====== DOCUMENT EXTRACT

However, in addition to Høeg's protagonist Smilla Jaspersen, non-fictional heroes also have connections to the very real and important chemical named cryolite, with formula Na3AlF6. For example, Vernon Jones landing his flake hit, petrol leaking, Flying Fortress on a bog in south west Sweden in 1943, and Henry Larsen, commander of the St. Roch during a voyage through the Northwest passage in 1940, the real purpose of which was not revealed until 50 years later.
Cryolite, also known as sodium hexafluoroaluminate, is a colourless compound forming cube-like crystals consisting of aluminium 3+ cations binding six fluoride F- anions, forming octahedral like AlF63-, with smaller sodium + ions to balance the charge.
Perhaps you have correctly guessed that the importance of cryolite is related to aluminium, and that the World War II connection has to do with aeroplane manufacturing. But if you think that cryolite is an important source of aluminium, think again. The aluminium content of cryolite is only 13 per cent, compared to around 50 per cent in bauxite, the major source of aluminium since industrial production begun late in the 19th century. Besides the low aluminium content, cryolite is extremely rare, possibly the only mineral on Earth ever to be mined to extinction
Bauxite on the other hand is relatively common, but to lure the metal out of the mineral on an industrial scale turned out to be tricky. Three electrons need to be added to the Al3+ ions to make them neutral and metallic, and although it was recognised early on that the way to do this was to pass an electric current through a solution of the ions - what we call electrolysis - it took some 50 years of experimenting until this was achieved.

============

**WHAT THE TASK REQUIRES**
According to the cryolite text, what is the major source of aluminum since industrial production began?

====== PROVIDED INFORMATION

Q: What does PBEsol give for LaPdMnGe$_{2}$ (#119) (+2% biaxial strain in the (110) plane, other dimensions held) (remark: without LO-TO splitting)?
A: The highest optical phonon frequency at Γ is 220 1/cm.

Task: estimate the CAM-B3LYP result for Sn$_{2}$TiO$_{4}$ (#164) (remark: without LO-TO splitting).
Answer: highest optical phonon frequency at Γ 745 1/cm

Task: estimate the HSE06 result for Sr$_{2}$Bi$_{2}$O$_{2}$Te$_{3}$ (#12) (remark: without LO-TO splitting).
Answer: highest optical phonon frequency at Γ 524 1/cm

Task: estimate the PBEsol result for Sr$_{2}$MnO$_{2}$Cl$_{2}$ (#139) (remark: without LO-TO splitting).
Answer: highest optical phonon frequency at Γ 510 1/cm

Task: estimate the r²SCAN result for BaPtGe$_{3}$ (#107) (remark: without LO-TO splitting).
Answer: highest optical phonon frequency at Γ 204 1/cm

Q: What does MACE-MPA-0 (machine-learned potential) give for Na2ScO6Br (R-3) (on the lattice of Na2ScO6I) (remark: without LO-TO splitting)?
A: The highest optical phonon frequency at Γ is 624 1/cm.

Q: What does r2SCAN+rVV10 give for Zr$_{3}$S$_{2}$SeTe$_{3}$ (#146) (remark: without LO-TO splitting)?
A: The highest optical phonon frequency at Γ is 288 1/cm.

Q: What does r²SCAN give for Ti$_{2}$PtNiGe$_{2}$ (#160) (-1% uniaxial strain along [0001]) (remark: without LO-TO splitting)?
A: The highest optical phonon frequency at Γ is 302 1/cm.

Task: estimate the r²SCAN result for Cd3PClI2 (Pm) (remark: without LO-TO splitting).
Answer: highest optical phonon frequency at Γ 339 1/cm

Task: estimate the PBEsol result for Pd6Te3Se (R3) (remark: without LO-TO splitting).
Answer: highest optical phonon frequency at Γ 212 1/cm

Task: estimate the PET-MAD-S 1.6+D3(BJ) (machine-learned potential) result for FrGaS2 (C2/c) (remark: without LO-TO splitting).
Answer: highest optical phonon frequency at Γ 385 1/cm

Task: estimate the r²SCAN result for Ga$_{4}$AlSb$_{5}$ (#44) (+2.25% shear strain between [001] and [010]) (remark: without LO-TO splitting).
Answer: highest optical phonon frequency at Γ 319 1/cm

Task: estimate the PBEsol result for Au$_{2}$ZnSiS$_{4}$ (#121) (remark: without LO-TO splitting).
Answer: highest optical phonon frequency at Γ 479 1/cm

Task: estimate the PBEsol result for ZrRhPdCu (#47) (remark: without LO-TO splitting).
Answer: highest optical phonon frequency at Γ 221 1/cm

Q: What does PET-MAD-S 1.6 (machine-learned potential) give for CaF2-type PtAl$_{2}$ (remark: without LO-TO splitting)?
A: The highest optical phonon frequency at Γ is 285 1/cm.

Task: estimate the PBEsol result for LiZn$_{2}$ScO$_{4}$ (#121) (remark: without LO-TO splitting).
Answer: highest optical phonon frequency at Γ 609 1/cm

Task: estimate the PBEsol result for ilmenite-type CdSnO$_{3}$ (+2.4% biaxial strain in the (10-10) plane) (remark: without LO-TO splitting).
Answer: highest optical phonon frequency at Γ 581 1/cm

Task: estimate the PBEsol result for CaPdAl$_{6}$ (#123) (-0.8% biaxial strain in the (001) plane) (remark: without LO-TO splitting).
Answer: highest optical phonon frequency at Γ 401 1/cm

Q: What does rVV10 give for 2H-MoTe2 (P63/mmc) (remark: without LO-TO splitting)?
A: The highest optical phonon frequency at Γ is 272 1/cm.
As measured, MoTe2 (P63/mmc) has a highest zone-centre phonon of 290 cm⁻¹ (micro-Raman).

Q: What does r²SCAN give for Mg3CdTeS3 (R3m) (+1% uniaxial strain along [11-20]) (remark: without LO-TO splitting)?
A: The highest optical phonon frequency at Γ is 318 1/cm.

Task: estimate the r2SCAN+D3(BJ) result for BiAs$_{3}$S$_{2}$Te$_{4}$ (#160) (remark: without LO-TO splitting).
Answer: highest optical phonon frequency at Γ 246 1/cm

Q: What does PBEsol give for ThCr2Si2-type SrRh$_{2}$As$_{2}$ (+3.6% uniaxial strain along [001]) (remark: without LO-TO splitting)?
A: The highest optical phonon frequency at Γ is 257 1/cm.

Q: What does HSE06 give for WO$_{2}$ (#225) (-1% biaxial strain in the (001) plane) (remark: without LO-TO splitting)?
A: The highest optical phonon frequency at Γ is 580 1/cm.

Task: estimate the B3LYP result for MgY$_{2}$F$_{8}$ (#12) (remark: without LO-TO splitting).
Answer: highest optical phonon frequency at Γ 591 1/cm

============
====== PROVIDED INFORMATION

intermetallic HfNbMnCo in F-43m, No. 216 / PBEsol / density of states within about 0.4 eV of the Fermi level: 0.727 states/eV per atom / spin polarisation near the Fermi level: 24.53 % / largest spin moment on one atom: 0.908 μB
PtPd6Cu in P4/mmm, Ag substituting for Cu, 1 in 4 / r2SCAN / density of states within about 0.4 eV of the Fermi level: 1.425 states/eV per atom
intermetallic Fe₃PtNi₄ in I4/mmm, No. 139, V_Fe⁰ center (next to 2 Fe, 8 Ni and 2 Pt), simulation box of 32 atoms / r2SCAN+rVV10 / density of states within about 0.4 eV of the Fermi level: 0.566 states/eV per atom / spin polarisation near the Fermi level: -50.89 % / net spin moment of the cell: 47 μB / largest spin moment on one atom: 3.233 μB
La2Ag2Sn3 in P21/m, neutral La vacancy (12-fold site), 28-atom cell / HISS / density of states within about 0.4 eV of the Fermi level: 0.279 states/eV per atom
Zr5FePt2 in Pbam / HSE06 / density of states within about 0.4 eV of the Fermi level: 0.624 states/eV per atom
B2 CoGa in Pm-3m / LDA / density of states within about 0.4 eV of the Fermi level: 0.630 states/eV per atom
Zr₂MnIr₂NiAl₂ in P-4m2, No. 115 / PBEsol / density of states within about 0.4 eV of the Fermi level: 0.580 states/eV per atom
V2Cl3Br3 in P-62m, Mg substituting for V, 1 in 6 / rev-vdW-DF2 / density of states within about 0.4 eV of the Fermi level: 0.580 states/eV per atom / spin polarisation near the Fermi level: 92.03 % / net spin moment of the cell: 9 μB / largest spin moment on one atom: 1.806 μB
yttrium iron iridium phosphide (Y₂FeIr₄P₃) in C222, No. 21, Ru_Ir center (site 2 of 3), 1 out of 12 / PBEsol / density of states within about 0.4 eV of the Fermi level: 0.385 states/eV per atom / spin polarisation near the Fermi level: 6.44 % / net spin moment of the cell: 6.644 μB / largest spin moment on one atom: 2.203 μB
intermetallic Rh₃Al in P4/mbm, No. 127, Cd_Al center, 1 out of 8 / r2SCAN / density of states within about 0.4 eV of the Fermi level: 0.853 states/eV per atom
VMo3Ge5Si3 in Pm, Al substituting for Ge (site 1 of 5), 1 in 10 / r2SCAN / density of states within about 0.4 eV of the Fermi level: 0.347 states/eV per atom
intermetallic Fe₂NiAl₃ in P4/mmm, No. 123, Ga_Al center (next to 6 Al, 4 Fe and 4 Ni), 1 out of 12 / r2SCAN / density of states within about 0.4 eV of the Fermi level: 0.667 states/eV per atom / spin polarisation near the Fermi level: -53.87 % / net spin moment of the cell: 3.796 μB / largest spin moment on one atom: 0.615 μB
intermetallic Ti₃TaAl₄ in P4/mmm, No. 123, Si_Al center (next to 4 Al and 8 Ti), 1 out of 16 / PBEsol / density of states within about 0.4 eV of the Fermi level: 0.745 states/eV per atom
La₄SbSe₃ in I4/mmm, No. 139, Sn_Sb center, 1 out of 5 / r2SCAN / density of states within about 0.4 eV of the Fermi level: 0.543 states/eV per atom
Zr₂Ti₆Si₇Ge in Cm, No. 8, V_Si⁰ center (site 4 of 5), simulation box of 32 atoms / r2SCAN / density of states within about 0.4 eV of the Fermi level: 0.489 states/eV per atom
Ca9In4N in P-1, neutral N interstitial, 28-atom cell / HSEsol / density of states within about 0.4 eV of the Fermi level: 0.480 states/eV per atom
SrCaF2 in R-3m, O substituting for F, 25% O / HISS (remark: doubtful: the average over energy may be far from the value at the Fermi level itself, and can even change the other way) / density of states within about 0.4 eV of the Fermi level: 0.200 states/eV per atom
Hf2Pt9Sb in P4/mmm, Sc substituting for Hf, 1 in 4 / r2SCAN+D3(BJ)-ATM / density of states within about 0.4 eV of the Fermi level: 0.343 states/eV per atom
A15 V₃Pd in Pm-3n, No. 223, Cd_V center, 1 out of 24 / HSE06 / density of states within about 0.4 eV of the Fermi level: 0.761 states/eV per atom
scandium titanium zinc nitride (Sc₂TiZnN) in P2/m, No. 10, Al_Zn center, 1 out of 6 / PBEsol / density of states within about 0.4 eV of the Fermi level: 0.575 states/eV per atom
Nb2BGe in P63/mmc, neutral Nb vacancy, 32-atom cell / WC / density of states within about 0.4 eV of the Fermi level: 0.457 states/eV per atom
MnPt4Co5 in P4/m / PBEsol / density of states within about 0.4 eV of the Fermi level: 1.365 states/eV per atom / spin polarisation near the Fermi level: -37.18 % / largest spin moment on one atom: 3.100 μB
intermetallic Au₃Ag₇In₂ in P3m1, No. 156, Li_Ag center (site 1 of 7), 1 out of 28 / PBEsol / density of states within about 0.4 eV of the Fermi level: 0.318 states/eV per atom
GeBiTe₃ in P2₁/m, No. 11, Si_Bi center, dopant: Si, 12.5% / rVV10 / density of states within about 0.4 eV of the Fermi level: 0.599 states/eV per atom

============
====== PROVIDED INFORMATION

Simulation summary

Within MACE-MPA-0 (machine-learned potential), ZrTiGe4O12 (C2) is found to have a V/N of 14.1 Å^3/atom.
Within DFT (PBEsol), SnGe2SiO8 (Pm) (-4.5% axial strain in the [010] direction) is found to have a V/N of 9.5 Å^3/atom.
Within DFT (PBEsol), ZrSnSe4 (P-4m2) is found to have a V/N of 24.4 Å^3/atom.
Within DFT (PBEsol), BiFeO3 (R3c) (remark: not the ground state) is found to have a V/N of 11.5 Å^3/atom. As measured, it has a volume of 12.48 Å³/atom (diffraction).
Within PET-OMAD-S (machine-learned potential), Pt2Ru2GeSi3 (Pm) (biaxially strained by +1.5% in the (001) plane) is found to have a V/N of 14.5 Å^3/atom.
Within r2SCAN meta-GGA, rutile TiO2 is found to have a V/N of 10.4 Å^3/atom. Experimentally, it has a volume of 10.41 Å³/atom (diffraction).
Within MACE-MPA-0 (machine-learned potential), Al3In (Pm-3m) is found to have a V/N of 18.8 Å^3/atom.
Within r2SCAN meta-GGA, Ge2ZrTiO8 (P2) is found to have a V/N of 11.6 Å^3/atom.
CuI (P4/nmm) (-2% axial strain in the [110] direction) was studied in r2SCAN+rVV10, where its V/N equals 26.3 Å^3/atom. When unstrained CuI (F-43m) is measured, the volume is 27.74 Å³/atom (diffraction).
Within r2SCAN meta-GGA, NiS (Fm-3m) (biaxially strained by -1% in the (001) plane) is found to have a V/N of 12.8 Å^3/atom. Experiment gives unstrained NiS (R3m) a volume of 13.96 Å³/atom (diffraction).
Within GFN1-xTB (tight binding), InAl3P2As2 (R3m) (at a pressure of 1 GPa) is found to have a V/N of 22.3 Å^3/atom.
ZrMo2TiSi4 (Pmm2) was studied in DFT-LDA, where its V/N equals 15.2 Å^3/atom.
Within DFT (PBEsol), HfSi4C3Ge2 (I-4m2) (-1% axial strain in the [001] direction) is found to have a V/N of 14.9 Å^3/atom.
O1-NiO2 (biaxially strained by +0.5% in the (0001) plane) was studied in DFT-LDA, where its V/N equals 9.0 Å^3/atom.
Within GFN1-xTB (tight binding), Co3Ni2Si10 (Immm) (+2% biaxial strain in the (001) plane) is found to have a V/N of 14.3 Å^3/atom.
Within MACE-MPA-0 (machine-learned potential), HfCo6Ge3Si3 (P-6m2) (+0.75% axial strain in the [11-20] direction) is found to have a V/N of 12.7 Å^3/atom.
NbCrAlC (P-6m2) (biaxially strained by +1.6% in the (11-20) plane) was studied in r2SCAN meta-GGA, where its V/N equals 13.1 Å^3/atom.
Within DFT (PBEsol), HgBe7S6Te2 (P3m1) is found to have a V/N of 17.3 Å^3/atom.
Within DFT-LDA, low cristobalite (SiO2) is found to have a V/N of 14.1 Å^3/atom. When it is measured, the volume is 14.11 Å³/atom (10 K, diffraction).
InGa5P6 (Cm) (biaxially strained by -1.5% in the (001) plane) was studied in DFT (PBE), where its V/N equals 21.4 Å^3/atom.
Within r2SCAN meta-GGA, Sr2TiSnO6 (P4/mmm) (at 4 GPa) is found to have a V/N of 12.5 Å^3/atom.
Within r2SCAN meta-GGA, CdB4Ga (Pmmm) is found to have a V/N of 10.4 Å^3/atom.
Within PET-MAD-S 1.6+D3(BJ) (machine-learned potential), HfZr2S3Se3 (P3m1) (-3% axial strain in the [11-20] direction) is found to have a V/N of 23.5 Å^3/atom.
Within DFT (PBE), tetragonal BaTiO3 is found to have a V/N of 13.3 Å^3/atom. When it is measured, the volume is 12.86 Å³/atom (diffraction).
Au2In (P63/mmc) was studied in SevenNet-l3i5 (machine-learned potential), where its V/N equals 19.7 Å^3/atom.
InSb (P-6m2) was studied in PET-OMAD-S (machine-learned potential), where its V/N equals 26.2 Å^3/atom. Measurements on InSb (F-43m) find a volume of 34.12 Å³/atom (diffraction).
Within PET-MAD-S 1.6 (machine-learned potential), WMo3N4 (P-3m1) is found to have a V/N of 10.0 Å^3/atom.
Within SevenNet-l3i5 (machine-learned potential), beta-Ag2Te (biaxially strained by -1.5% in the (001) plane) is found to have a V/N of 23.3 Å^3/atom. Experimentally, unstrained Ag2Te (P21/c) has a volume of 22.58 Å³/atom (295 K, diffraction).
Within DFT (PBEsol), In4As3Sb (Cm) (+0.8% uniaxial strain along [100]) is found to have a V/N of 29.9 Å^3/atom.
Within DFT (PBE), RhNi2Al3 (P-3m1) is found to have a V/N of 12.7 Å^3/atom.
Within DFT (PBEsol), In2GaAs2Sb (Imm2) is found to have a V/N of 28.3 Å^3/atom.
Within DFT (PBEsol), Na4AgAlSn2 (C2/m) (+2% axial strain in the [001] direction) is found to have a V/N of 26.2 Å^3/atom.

============

**ANSWER TO THE EXERCISE**
Bauxite